__EXERCISE DIRECTIONS__. In the listing below, locate the line containing "V 0 0 5.999"; reproduce that line and all lines that follow it, unchanged.
____________
Relaxed structures: VMo3N4

The amount of F in strained VMo3N4 was varied, by putting it in place of one N atom (next to 6 Mo) in cells of 32 and 8 atoms. In each cell the atoms and the lattice normal to the strained plane relaxed.

VMo3N4 (P-3m1), under -1% of biaxial strain in the (0001) plane, relaxed in PBEsol (VASP):
{"group": "P-3m1", "cell": {"a": 2.787, "c": 11.136}, "sites": [["Mo", "1a", 0, 0, 0], ["Mo", "2c", 0, 0, 0.2566], ["N", "2d", "1/3", "2/3", 0.6187], ["N", "2d", "1/3", "2/3", 0.8674], ["V", "1b", 0, 0, 0.5]]}

VMo3N4 (P-3m1), under -1% of biaxial strain in the (0001) plane, relaxed in SCAN (VASP):
{"group": "P-3m1", "cell": {"a": 2.787, "c": 11.231}, "sites": [["Mo", "1a", 0, 0, 0], ["Mo", "2c", 0, 0, 0.257], ["N", "2d", "1/3", "2/3", 0.6188], ["N", "2d", "1/3", "2/3", 0.8662], ["V", "1b", 0, 0, 0.5]]}

VMo3N4 (P-3m1), under -1% of biaxial strain in the (0001) plane, relaxed in LDA (SIESTA):
{"group": "P-3m1", "cell": {"a": 2.787, "c": 11.07}, "sites": [["Mo", "1a", 0, 0, 0], ["Mo", "2c", 0, 0, 0.2567], ["N", "2d", "1/3", "2/3", 0.6183], ["N", "2d", "1/3", "2/3", 0.8676], ["V", "1b", 0, 0, 0.5]]}

F substituting for N (next to 6 Mo) in VMo3N4 (P-3m1), under -1% of biaxial strain in the (0001) plane, 6.25% F, relaxed in PBEsol (VASP):
{"group": "P3m1", "cell": {"a": 5.575, "c": 11.273}, "sites": [["F", "1a", 0, 0, 0.9045], ["Mo", "1b", "1/3", "2/3", 0.256], ["Mo", "1b", "1/3", "2/3", 0.7436], ["Mo", "1b", "1/3", "2/3", 0.9997], ["Mo", "3d", 0.3306, 0.1653, 0.2576], ["Mo", "3d", 0.3391, 0.1696, 0.7345], ["Mo", "3d", 0.3605, 0.1803, 0.0061], ["N", "1a", 0, 0, 0.6172], ["N", "1c", "2/3", "1/3", 0.136], ["N", "1c", "2/3", "1/3", 0.3807], ["N", "3d", 0.0027, 0.5014, 0.6128], ["N", "3d", 0.1666, 0.3332, 0.1322], ["N", "3d", 0.1667, 0.3334, 0.381], ["N", "3d", 0.5014, 0.0028, 0.8663], ["V", "1b", "1/3", "2/3", 0.4979], ["V", "3d", 0.3346, 0.1673, 0.4976]]}

F substituting for N (next to 6 Mo) in VMo3N4 (P-3m1), under -1% of biaxial strain in the (0001) plane, 6.25% F, relaxed in LDA (SIESTA):
{"group": "P3m1", "cell": {"a": 5.575, "c": 11.199}, "sites": [["F", "1a", 0, 0, 0.9051], ["Mo", "1b", "1/3", "2/3", 0.2558], ["Mo", "1b", "1/3", "2/3", 0.7434], ["Mo", "1b", "1/3", "2/3", 0.9997], ["Mo", "3d", 0.3307, 0.1654, 0.2575], ["Mo", "3d", 0.3389, 0.1695, 0.735], ["Mo", "3d", 0.3608, 0.1804, 0.0058], ["N", "1a", 0, 0, 0.6171], ["N", "1c", "2/3", "1/3", 0.136], ["N", "1c", "2/3", "1/3", 0.3811], ["N", "3d", 0.0026, 0.5013, 0.6127], ["N", "3d", 0.1665, 0.3331, 0.1316], ["N", "3d", 0.1668, 0.3335, 0.3813], ["N", "3d", 0.5014, 0.0028, 0.8663], ["V", "1b", "1/3", "2/3", 0.498], ["V", "3d", 0.3347, 0.1674, 0.4978]]}

F substituting for N (next to 6 Mo) in VMo3N4 (P-3m1), under -1% of biaxial strain in the (0001) plane, 25% F, relaxed in PBEsol (VASP) (doubtful):
8
Lattice="-1.3936 2.4138 0 -1.3936 -2.4138 0 0 0 13.3181" pbc="T T T"
Mo 0 0 0.732
N -1.394 0.805 2.122
Mo 0 0 3.54
N -1.394 0.805 4.931
V 0 0 6.258
N -1.394 -0.805 7.573
Mo 0 0 8.917
F -1.394 -0.805 12.541

F substituting for N (next to 6 Mo) in VMo3N4 (P-3m1), under -1% of biaxial strain in the (0001) plane, 25% F, relaxed in SCAN (VASP):
8
Lattice="-1.3936 2.4138 0 -1.3936 -2.4138 0 0 0 13.3737" pbc="T T T"
Mo 0 0 0.71
N -1.394 0.805 2.142
Mo 0 0 3.555
N -1.394 0.805 4.954
V 0 0 6.288
N -1.394 -0.805 7.614
Mo 0 0 8.974
F -1.394 -0.805 12.571

F substituting for N (next to 6 Mo) in VMo3N4 (P-3m1), under -1% of biaxial strain in the (0001) plane, 25% F, relaxed in LDA (SIESTA):
8
Lattice="-1.3936 2.4138 0 -1.3936 -2.4138 0 0 0 12.5192" pbc="T T T"
Mo 0 0 0.506
N -1.394 0.805 1.879
Mo 0 0 3.298
N -1.394 0.805 4.682
V 0 0 5.999
N -1.394 -0.805 7.306
Mo 0 0 8.645
F -1.394 -0.805 11.502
____________
__RESPONSE BELOW__.
V 0 0 5.999
N -1.394 -0.805 7.306
Mo 0 0 8.645
F -1.394 -0.805 11.502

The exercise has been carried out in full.